India’s housing market is caught in an unusual bind – with the sales slipping, developers are now pulling back on new projects. Yet residential prices refuse to fall.
Pan-India housing sales declined 7% year-on-year in Q4FY26, while new project launches dropped a sharper 17%, according to a JM Financial report on India’s residential property market for March 2026. But with unsold inventory shrinking 5.1% over the same period, residential prices still rose 6.6%, slower than the double-digit gains of FY25.
Sales decline moderates but demand recovery remains gradual
Housing demand continued to ease in March 2026, though conditions were not as weak as in the preceding quarter.
Pan-India housing sales fell 7.0% year-on-year in March 2026 compared with a 9.9% decline recorded in December 2025. According to the brokerage, this points to some stabilisation in demand trends even as buyer activity remains softer than earlier growth phases.
The report suggested that residential demand has not weakened uniformly, but transaction momentum has yet to return to stronger levels seen previously.
“Real estate indicators remained mixed in March 2026, with housing demand continuing to soften while inventory levels tightened further,” JM Financial said in its report.

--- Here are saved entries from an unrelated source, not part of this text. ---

- WMoTe4 [Pm], neutral W vacancy (site 1 of 2), 24-atom cell: rVV10 electronic DOS in a window of about ±0.4 eV centered on the Fermi energy 0.502 states/eV per atom
- Si2GeSn [P3m1], B substituting for Si (next to 1 Si and 3 Sn), 1 in 18: PET-OMat-S (machine-learned potential) substitution energy E_sub 0.45 eV
- FeCo2 [P-6m2], (11-20) surface, 6.1 Å film: EAM (force field) surface energy 2.11 J/m^2
- monoclinic Cd₄Se₂STe [Pm]: PBEsol (remark: doubtful) directionally averaged hole effective mass (harmonic mean) 0.145 m_e
- monoclinic CrPAs [C2/m], neutral P antisite on the As site, 36-atom cell: PBEsol electronic DOS in a window of about ±0.4 eV centered on the Fermi energy 0.371 states/eV per atom
- CdSbS2Br [C2/m]: PBEsol calculated bandgap energy 1.55 eV
- rock-salt SrTe [Fm3̄m], (110) slab, 4.7 Å film: PW91 (remark: doubtful: it includes the strain energy of another functional's geometry) surface energy 0.47 J/m^2
- monoclinic Sc₃Al₂N₅ [C2/m]: PET-MAD-S 1.6 (machine-learned potential) V/N 10.2 Å3/atom
- tetragonal IrCoSi₄ [P4/mmm], (101) slab, 12.8 Å film: PBEsol calculated bandgap energy 0.00 eV
- trigonal Ti₃Co₃GeSi₂ [P31m], neutral Ti vacancy defect, 27-atom cell: rSCAN electronic DOS in a window of about ±0.4 eV centered on the Fermi energy 0.652 states/eV per atom
- cubic ThAl₂ [Fd3̄m], Zn incorporated on the Al sublattice, 1 in 16: PBEsol electronic DOS in a window of about ±0.4 eV centered on the Fermi energy 0.843 states/eV per atom
- trigonal ScCu₂GaO₄ [P3̄m1], (112̄0) slab, 4.6 Å film: r2SCAN ionisation energy 4.32 eV
- C54-TiSi₂, (001) slab, 10.7 Å film: WC (remark: doubtful: it includes the strain energy of another functional's geometry) surface energy 2.10 J/m^2
- monoclinic HfNbSe₄ [P2/m], 2D form, 2 layers: PBE+D3(BJ) vacuum work function 5.00 eV
- rhombohedral Sn₃SiGeC₃ [R3m], (112̄0) slab, 3.6 Å film: PET-OMat-S (machine-learned potential) surface energy 0.48 J/m^2
- orthorhombic GaAl₂P₃ [Imm2], (100) slab, 7.7 Å film: r2SCAN calculated bandgap energy 1.64 eV
- Si2CGe [Cm]: PBEsol electronic DOS in a window of about ±0.2 eV centered on the Fermi energy 0.135 states/eV per atom
- tetragonal LiFeP [P4/nmm], Pt incorporated on the Fe sublattice, 1 in 8: r2SCAN substitution energy E_sub -0.64 eV
- antifluorite Mg2Ge [Fm-3m], neutral Ge vacancy, 24-atom cell, Mg-rich: r2SCAN (remark: doubtful: it includes the strain energy of another functional's geometry) E_f 1.83 eV
- monoclinic AgCu₆ [C2/m], (001) slab, 11.5 Å film: PBEsol electronic DOS in a window of about ±0.2 eV centered on the Fermi energy 0.282 states/eV per atom
- trigonal Sc₂InGaO₆ [P3̄m1]: PBEsol calculated bandgap energy 2.12 eV
- θ-Al₂Cu [I4/mcm], (101) slab, 5.6 Å film: PBE+D4 electronic DOS in a window of about ±0.2 eV centered on the Fermi energy 0.315 states/eV per atom
- wurtzite BP [P6₃mc], (101̄0) slab, 16.6 Å film: HSEsol ionisation energy 5.36 eV
- rhombohedral NaInSe₂ [R3̄m], (112̄0) slab, 4.0 Å film: MACE-MPA-0 (machine-learned potential) surface energy 0.20 J/m^2
- tetragonal CdIn [P4/nmm], (110) slab, 8.9 Å film: PBE+D3 (remark: doubtful: it includes the strain energy of another functional's geometry) surface energy 0.57 J/m^2
- rhombohedral In₃GaO₆ [R3]: PBE heat of formation -1.55 eV/atom
- rhombohedral Sb₂Te₃ [R3̄m], Pb incorporated on the Sb sublattice, under -1% of biaxial strain in the (0001) plane, 1 in 14: PET-OMat-S+D3(BJ) (machine-learned potential) substitution energy E_sub -0.45 eV
- rhombohedral ZnGePAs [R3m]: PET-MAD-S 1.6 (machine-learned potential) incompressibility 65 GPa
- orthorhombic MgZn [Amm2]: PBEsol calculated bandgap energy 0.00 eV [measured: MgZn (phase not stated): band gap 0 eV (metallic, no gap)]
- 2H-CdI2 [P-3m1], sheet, 2 layers: LDA electron band mass 0.45 m_e
- orthorhombic Sc₅Al₃N₈ [Cmm2], neutral Sc vacancy defect (site 3 of 4), 32-atom cell: PBE (remark: doubtful: the moment doesn't fit the electron count, so bands are partly filled on this k-mesh) M_tot per cell 1.505 μB, maximum local spin moment 0.285 μB
- LiAg2Zn [Fm-3m]: PBEsol (remark: doubtful: the k-mesh, or the interpolation on it, may be too coarse) electronic DOS in a window of about ±0.4 eV centered on the Fermi energy 0.318 states/eV per atom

Developers turn cautious as fresh project launches slow
Supply conditions weakened more sharply than demand.
New residential launches declined 17% year-on-year in March 2026, a steep deterioration from the 1.7% dip in December 2025 and weaker than the average trend through FY26. JM Financial attributed this to caution among developers amid softer demand visibility.
A slower launch pipeline can reduce immediate supply pressure and support existing inventory, but it also indicates measured expansion plans across residential markets.
“New launches weakened sharply to -17.0% YoY, suggesting developers remain cautious on fresh project additions,” JM Financial said.
Falling unsold inventory supports residential pricing
Even as sales slowed, inventory conditions continued to improve.
Unsold inventory fell 5.1% year-on-year in March 2026, steeper than the 3.3% contraction in December 2025, extending an absorption trend that has run for several quarters. That tightening inventory is the key reason prices have held up despite softer transaction volumes.
Residential prices rose 6.6% year-on-year, down from 13.5% a year earlier, and below the 12.5% (June 2025) and 9.3% (September 2025) readings that marked the gradual cooling from peak levels.
The brokerage indicated that tighter inventory conditions continue to provide support to pricing even as demand growth cools.
Price growth eases from earlier peaks
Price momentum remained positive but slowed materially.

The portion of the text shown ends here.